On a Dream ticket: Interview with the Juan MacLean

THIS may be jumping the gun a bit, but when everyone’s making end of 2014 lists, we reckon The Juan MacLean’s A Place Called Space should be up there as one of the tracks of the year.

The opener of the DFA duo’s third album In A Dream sets the stall out from the off — an arpeggio-led eight-minute space disco jam that recalls Black Devil Disco Club, Giorgio Moroder and your favourite 80s sci-fi movie chase sequences. Producer John MacLean says it’s no accident that the song acts like a mission statement, saying: “I really write albums that people will listen to from beginning to end. Before anything, the first thing I think about is an opening song and an ending song.”

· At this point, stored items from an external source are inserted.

Relaxed structures from a DFT study of the reaction O-H* + Hf(NMe2)4 → O-Hf(NMe2)3* + HNMe2 (first ligand exchange) on hydroxylated monoclinic ZrO2(001), with 7.5 bridging OH per nm²

They can include metastable forms and reference structures, such as a clean host or a free molecule. Learned potentials proposed many of the starting structures, and made any amorphous part.

A slab (H16O72Zr32), relaxed in r2SCAN+rVV10 with the first 36 atoms held:
120
Lattice="10.2553 0 0 0 10.4642 0 0 0 32.5" pbc="T T F"
H 3.344 1.965 6.001
H 8.471 1.965 6.001
H 3.344 7.197 6
H 8.47 7.197 6.002
O 3.894 1.322 6.456
O 9.021 1.323 6.457
O 3.893 6.554 6.456
O 9.021 6.554 6.456
H 0.603 0.282 6.557
H 5.73 0.278 6.562
H 0.602 5.511 6.561
H 5.73 5.51 6.561
O 4.349 3.903 6.783
O 9.478 3.904 6.783
O 4.349 9.136 6.783
O 9.477 9.136 6.783
O 1.222 0.825 7.076
O 6.349 0.824 7.077
O 1.222 6.057 7.077
O 6.349 6.056 7.077
Zr 3.026 5.014 7.702
Zr 8.153 5.014 7.702
Zr 3.026 10.246 7.702
Zr 8.154 10.246 7.702
Zr 5.121 2.435 7.93
Zr 10.249 2.435 7.93
Zr 5.122 7.667 7.93
Zr 10.249 7.667 7.93
O 1.74 3.493 8.247
O 6.868 3.492 8.246
O 1.74 8.725 8.247
O 6.868 8.724 8.246
O 3.649 1.244 9.036
O 8.777 1.244 9.037
O 3.649 6.476 9.036
O 8.777 6.476 9.037
O 4.069 3.925 9.339
O 9.196 3.925 9.339
O 4.069 9.157 9.339
O 9.196 9.157 9.339
O 0.861 1.637 9.843
O 5.989 1.638 9.843
O 0.862 6.869 9.843
O 5.989 6.87 9.843
Zr 2.497 2.8 10.24
Zr 7.624 2.8 10.241
Zr 2.496 8.032 10.24
Zr 7.624 8.032 10.241
Zr 4.759 0.224 10.676
Zr 9.886 0.224 10.676
Zr 4.759 5.456 10.676
Zr 9.886 5.456 10.676
O 1.31 4.28 10.997
O 6.438 4.28 10.996
O 1.311 9.513 10.996
O 6.439 9.513 10.996
O 3.188 1.337 11.628
O 8.315 1.336 11.628
O 3.188 6.569 11.628
O 8.315 6.568 11.628
O 3.659 3.878 11.924
O 8.786 3.878 11.924
O 3.659 9.111 11.923
O 8.787 9.11 11.923
O 0.404 0.931 12.565
O 5.531 0.931 12.565
O 0.403 6.163 12.565
O 5.531 6.163 12.565
Zr 2.092 4.993 12.877
Zr 7.22 4.993 12.877
Zr 2.092 10.225 12.877
Zr 7.22 10.225 12.877
Zr 4.348 2.424 13.314
Zr 9.476 2.424 13.314
Zr 4.348 7.656 13.314
Zr 9.476 7.656 13.314
O 0.874 3.56 13.692
O 6.002 3.56 13.692
O 0.874 8.792 13.692
O 6.002 8.791 13.692
O 2.769 1.297 14.223
O 7.896 1.297 14.223
O 2.769 6.529 14.223
O 7.897 6.529 14.223
O 3.213 3.981 14.506
O 8.34 3.981 14.506
O 3.213 9.213 14.506
O 8.34 9.213 14.506
O 5.079 1.763 15.329
O 10.207 1.763 15.328
O 5.08 6.996 15.329
O 10.207 6.996 15.329
Zr 1.72 2.783 15.615
Zr 6.847 2.782 15.615
Zr 1.72 8.015 15.615
Zr 6.847 8.015 15.615
Zr 3.806 0.22 15.86
Zr 8.933 0.22 15.859
Zr 3.806 5.453 15.86
Zr 8.933 5.453 15.86
O 0.508 4.427 16.428
O 5.636 4.427 16.428
O 0.509 9.66 16.427
O 5.636 9.659 16.428
O 2.472 1.321 16.788
O 7.601 1.322 16.788
O 2.474 6.554 16.789
O 7.601 6.554 16.788
H 1.125 4.994 16.926
H 6.253 4.994 16.925
H 1.125 10.231 16.922
H 6.253 10.227 16.925
O 2.955 3.897 17.086
O 8.083 3.898 17.086
O 2.956 9.13 17.086
O 8.084 9.129 17.086
H 3.496 3.251 17.547
H 8.623 3.251 17.547
H 3.497 8.482 17.545
H 8.623 8.482 17.546

A slab (C8H40HfN4O72Zr32), relaxed in r2SCAN+rVV10 with the first 36 atoms held:
157
Lattice="10.2553 0 0 0 10.4642 0 0 0 32.5" pbc="T T F"
H 3.344 1.965 6.001
H 8.471 1.965 6.001
H 3.344 7.197 6
H 8.47 7.197 6.002
O 3.894 1.322 6.456
O 9.021 1.323 6.457
O 3.893 6.554 6.456
O 9.021 6.554 6.456
H 0.603 0.282 6.557
H 5.73 0.278 6.562
H 0.602 5.511 6.561
H 5.73 5.51 6.561
O 4.349 3.903 6.783
O 9.478 3.904 6.783
O 4.349 9.136 6.783
O 9.477 9.136 6.783
O 1.222 0.825 7.076
O 6.349 0.824 7.077
O 1.222 6.057 7.077
O 6.349 6.056 7.077
Zr 3.026 5.014 7.702
Zr 8.153 5.014 7.702
Zr 3.026 10.246 7.702
Zr 8.154 10.246 7.702
Zr 5.121 2.435 7.93
Zr 10.249 2.435 7.93
Zr 5.122 7.667 7.93
Zr 10.249 7.667 7.93
O 1.74 3.493 8.247
O 6.868 3.492 8.246
O 1.74 8.725 8.247
O 6.868 8.724 8.246
O 3.649 1.244 9.036
O 8.777 1.244 9.037
O 3.649 6.476 9.036
O 8.777 6.476 9.037
O 9.207 3.926 9.33
O 4.066 9.157 9.337
O 9.2 9.153 9.33
O 4.064 3.929 9.353
O 0.864 1.637 9.836
O 0.866 6.867 9.844
O 5.981 1.655 9.856
O 5.971 6.89 9.865
Zr 2.487 2.808 10.247
Zr 7.627 2.806 10.233
Zr 2.499 8.03 10.242
Zr 7.628 8.028 10.234
Zr 4.756 0.225 10.672
Zr 9.888 0.217 10.663
Zr 9.901 5.448 10.677
Zr 4.752 5.46 10.691
O 1.33 4.295 11.012
O 6.454 4.321 10.954
O 1.307 9.495 10.997
O 6.451 9.53 10.969
O 3.187 1.348 11.62
O 8.316 1.33 11.618
O 8.329 6.564 11.616
O 3.173 6.578 11.673
O 8.797 3.869 11.891
O 3.662 9.107 11.918
O 8.788 9.105 11.909
O 3.658 3.896 11.962
O 0.416 0.924 12.525
O 5.496 0.884 12.582
O 5.501 6.124 12.608
O 0.416 6.161 12.589
Zr 2.113 5.008 12.931
Zr 7.221 4.984 12.853
Zr 2.101 10.229 12.871
Zr 7.203 10.21 12.858
Zr 4.338 2.428 13.315
Zr 9.482 2.396 13.272
Zr 4.328 7.662 13.338
Zr 9.472 7.657 13.299
O 0.908 3.534 13.647
O 6.067 3.455 13.572
O 6.022 8.728 13.646
O 0.859 8.819 13.733
O 2.772 1.285 14.201
O 7.903 1.27 14.193
O 7.913 6.516 14.184
O 2.745 6.543 14.348
O 8.361 3.95 14.445
O 3.205 9.217 14.489
O 8.334 9.197 14.487
O 3.237 4.01 14.625
O 10.23 1.682 15.24
O 5.084 1.79 15.317
O 10.197 7.026 15.34
O 5.023 7.079 15.383
Zr 6.881 2.742 15.53
Zr 1.614 2.898 15.625
Zr 1.696 8.027 15.609
Zr 6.864 7.99 15.597
Zr 8.951 0.189 15.83
Zr 3.772 0.294 15.822
Zr 8.992 5.386 15.796
Zr 3.868 5.514 16.012
O 5.711 4.46 16.11
O 0.39 4.307 16.311
O 5.641 9.691 16.343
O 0.524 9.657 16.497
H 6.298 5.068 16.607
O 7.58 6.482 16.716
O 7.63 1.288 16.759
O 2.476 1.413 16.792
H 6.254 10.288 16.812
H 1.141 10.287 16.915
O 8.05 3.855 17.049
O 2.358 6.556 17.02
O 3.006 9.143 17.024
O 8.093 9.079 17.07
H 3.751 8.553 17.188
O 2.874 3.997 17.315
H 8.619 3.16 17.394
H 8.685 8.426 17.454
H 3.364 3.22 17.616
H 0.181 4.838 17.964
H 0.003 7.235 18.321
H 6.105 7.467 18.289
N 4.659 5.893 18.363
H 6.609 5.048 18.518
H 4.439 8.003 18.596
H 5.292 3.885 18.673
H 8.732 6.413 18.755
C 5.16 7.209 18.778
C 5.599 4.904 18.911
N 0.245 5.228 18.921
Hf 2.568 5.602 18.964
C 9.792 6.517 19.004
H 2.048 2.388 19.092
H 2.434 8.717 19.079
H 0.072 3.27 19.671
H 8.817 4.209 19.719
C 9.903 4.257 19.85
H 3.569 2.008 19.902
H 5.345 7.227 19.863
C 2.626 2.575 19.997
H 5.659 4.992 20.003
H 9.893 6.913 20.013
C 2.229 8.485 20.123
N 2.869 3.985 20.21
N 2.25 7.056 20.38
H 1.241 8.911 20.364
H 2.965 9.019 20.743
H 2.081 2.129 20.845
H 10.13 4.544 20.877
H 4.545 3.55 21.423
C 3.626 4.155 21.438
H 3.921 5.197 21.587
C 1.815 6.81 21.742
H 1.716 5.744 21.944
H 0.837 7.28 21.934
H 3.048 3.839 22.32
H 2.515 7.234 22.477

A slab (C8H40HfN4O72Zr32), relaxed in r2SCAN+rVV10 with the first 36 atoms held:
157
Lattice="10.2553 0 0 0 10.4642 0 0 0 32.5" pbc="T T F"
H 3.344 1.965 6.001
H 8.471 1.965 6.001
H 3.344 7.197 6
H 8.47 7.197 6.002
O 3.894 1.322 6.456
O 9.021 1.323 6.457
O 3.893 6.554 6.456
O 9.021 6.554 6.456
H 0.603 0.282 6.557
H 5.73 0.278 6.562
H 0.602 5.511 6.561
H 5.73 5.51 6.561
O 4.349 3.903 6.783
O 9.478 3.904 6.783
O 4.349 9.136 6.783
O 9.477 9.136 6.783
O 1.222 0.825 7.076
O 6.349 0.824 7.077
O 1.222 6.057 7.077
O 6.349 6.056 7.077
Zr 3.026 5.014 7.702
Zr 8.153 5.014 7.702
Zr 3.026 10.246 7.702
Zr 8.154 10.246 7.702
Zr 5.121 2.435 7.93
Zr 10.249 2.435 7.93
Zr 5.122 7.667 7.93
Zr 10.249 7.667 7.93
O 1.74 3.493 8.247
O 6.868 3.492 8.246
O 1.74 8.725 8.247
O 6.868 8.724 8.246
O 3.649 1.244 9.036
O 8.777 1.244 9.037
O 3.649 6.476 9.036
O 8.777 6.476 9.037
O 4.073 3.928 9.344
O 9.204 3.93 9.334
O 4.072 9.156 9.328
O 9.197 9.155 9.33
O 0.849 1.66 9.864
O 5.982 1.653 9.852
O 0.848 6.894 9.862
O 5.975 6.887 9.864
Zr 2.491 2.814 10.245
Zr 7.622 2.812 10.236
Zr 2.506 8.026 10.235
Zr 7.63 8.025 10.235
Zr 4.757 0.22 10.663
Zr 9.88 0.216 10.666
Zr 9.9 5.45 10.68
Zr 4.764 5.45 10.692
O 1.357 4.345 10.962
O 6.467 4.323 10.97
O 1.322 9.522 10.966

We’re chatting to MacLean on Skype ahead of his DJ set at the Red Bull Music Academy in Belfast, and he agrees that In A Dream is The Juan MacLean’s best yet, a sure-footed dance-off between sweaty analogue house and synth-pop.  The new LP has long-time collaborator, LCD Soundsystem’s Nancy Whang trading vocals with MacLean, taking command in her deadpan role as undisputed queen of New York cool.

MacLean says the record could just as easily have been called “The Nancy Show”, as it was more of a collaboration this time round, adding: “Usually Nancy would come in and I’d have written the instrumental and she’d sing over it in the end. This time we wrote vocal parts as we went along so it just made it a little more cohesive.” In A Dream is only the Juan MacLean’s third album in nine years, after 2005’s Less Than Human and 2009’s The Future Will Come, each one a DFA Records bullseye powered by tough analogue synths and an assured pop sensibility.

'In a Dream could easily have been called the Nancy Show'
‘In a Dream could easily have been called the Nancy Show’


MacLean keeps his eye on the club in between these gaps, DJing worldwide and dropping game-changing 12-inches like Happy House Feels So Good, but says they wouldn’t fit on a cohesive LP: “Those 12-inch records, they have the rigid 32-bar intros of drums and percussion or whatever… I don’t wanna listen to that outside of a club.”

MacLean came pretty late to the house game, in his 30s, and explains: “In the late 80s I was a teenager, very much involved in the punk scene, but I got into techno through Kraftwerk. I heard that these guys in Detroit were making music that was really influenced by Kraftwerk so that’s when I discovered the early Detroit techno stuff like Juan Atkins, Kevin Saunderson.”

An avowed hardware junkie, MacLean hasn’t tried to seek out Kraftwerk’s latest live show that’s touring art galleries, conservatories and festivals — sleek and streamlined, with all the wires digitally disposed of: “I was never that interested to seek it out…it’s not my kinda thing. If they ever resurrected all their old synthesisers and analogue gear then i’d definitely go see them. I think now it’s just a visual performance with a backing track. i hear it’s pretty good but it just doesn’t interset me. It’s just not what i liked about them. I actually liked the sounds that kraftwerk made more than anything. But even in saying that, I’ve heard it’s really good.”

MacLean spent most of the 90s in post-hardcore act Six Finger Satellite, who gave two of those fingers to so-called alternative rock with their caustic synths and vicious riff stabs in the vein of Jesus Lizard or Big Black, with krautrock flourishes. He says the Six Finger Satellite song Rabies (Baby’s Got The) was “the kind of song that DFA Records was built on in the early days”, as label mainman and LCD Soundsystem leader James Murphy was the band’s sound man — naming their colossal rig ‘Death From Above’.



After years of tangling himself in analogue synths, MacLean admits that he misses the guitar, but it made a comeback on A Place Called Space, with its soaring Moroder-style prog riffs. He says: “There was a guitar lying around the studio and I started picking up every day and playing along to songs. At some point I just thought I’d use it. By the time we were done with A Place Called Space I was calling up my old bandmates in Six Finger Satellite trying to sort a reunion tour.”

Just to make sure, we ask if he’s joking, but he says: “For sure, we’re serious, it’s not just nostalgia, when we were out, indie rock had become very boring — everything sounded like Arcade Fire sounds like now, one of my most hated kinds of music. When I started in punk and post-punk it was an underground reaction to mainstream music, people trying to do provocative things, but Arcade Fire just sounds like a Sony commercial, it’s just boring.”

MacLean is quick to point out that he doesn’t hate Arcade Fire — just the endless run of indie-rock bands blindly following behind, nicking their moves, as he explains: “I’ve always been a fan of Arcade Fire obviously — it’s their imitators I find boring.”

Even so, it’s surely one of the most left-field instances of Arcade Fire inspiring a musician, but bring it on — Six Finger Satellite are go.